FBI also issued a statement that said, "Contrary to widespread reporting, no arrest has been made in connection with the Boston Marathon attack."
It said, news media had been reporting on the blasts based on inaccurate information from unofficial sources.
"Over the past day and a half, there have been a number of press reports based on information from unofficial sources that has been inaccurate. Since these stories often have unintended consequences, we ask the media, particularly at this early stage of the investigation, to exercise caution and attempt to verify information through appropriate official channels before reporting," the FBI said.
The twin bombings ripped through a cheering crowd which had gathered at the heart of the city on Monday for one of the most popular sporting events. Nearly 27,000 people ran the marathon. Three persons were killed and over 180 injured in the blasts.
The news outlets quoted law enforcement sources and said a suspect was in custody. Some news organisations went so far as to say that the suspect would soon be produced in a local court. CNN reported that a "dark-skinned male" was the suspect.

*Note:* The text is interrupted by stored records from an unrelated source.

Measured properties

Ca2Fe22O33 (R32) | lab-measured | unit cell a = 6.028 Å, c = 62.224 Å, 11.45 Å³ per atom
Sr2B2O5 (P21/c) | lab-measured | unit cell 13.56 Å³ per atom
Al0.19Ga0.81N (P63mc) | lab-measured | unit cell a = 3.178 Å, c = 5.151 Å
Na4GeH28Se4O14 (C2) | lab-measured | unit cell 10.98 Å³ per atom
FeBiO3 (R-3m) | lab-measured | unit cell a = 5.569 Å, c = 6.893 Å, 12.34 Å³ per atom
Ca2Y2Si4CO16 (Pnma) | lab-measured | unit cell a = 14.3 Å, b = 12.93 Å, c = 6.73 Å, 12.44 Å³ per atom
BaV2O6 (C222, powder) | lab-measured | unit cell a = 8.48 Å, b = 12.61 Å, c = 7.92 Å
Mn3B2O6 (Pnnm) | lab-measured | unit cell a = 4.633 Å, b = 5.638 Å, c = 8.714 Å, 10.35 Å³ per atom
Dy2GaB13H10C4O29 (C2/c, 293 K) | lab-measured | unit cell 11.52 Å³ per atom
Co3Mo3N (Fd-3m, powder) | lab-measured | unit cell a = 11.027 Å
K2SrNiN6O12 (Fm-3) | lab-measured | unit cell a = 10.506 Å, 13.18 Å³ per atom
Sr3SnO (Pm-3m, cubic antiperovskite) | lab-measured | unit cell a = 5.139 Å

| composition | formation enthalpy [kJ/mol], experimental |
|---|---|
| Re3Si (298 K) | -51.7 |
| TiC (298 K) | -183.7 |
| WSi2 | -92.885 |
| SiC (α (hexagonal), 298 K) | -71.6 |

CNN broke the news of the arrest but later issued a statement that quoted three sources.
It said these sources had given it the information about the news of the arrest: "CNN had three credible sources on both local and federal levels. Based on this information we reported our findings," the news organization said.
CNN and Fox News had been widely criticised last year when in a rush to break the story the two misreported the result of the Supreme Court ruling on President Obama`s health care law.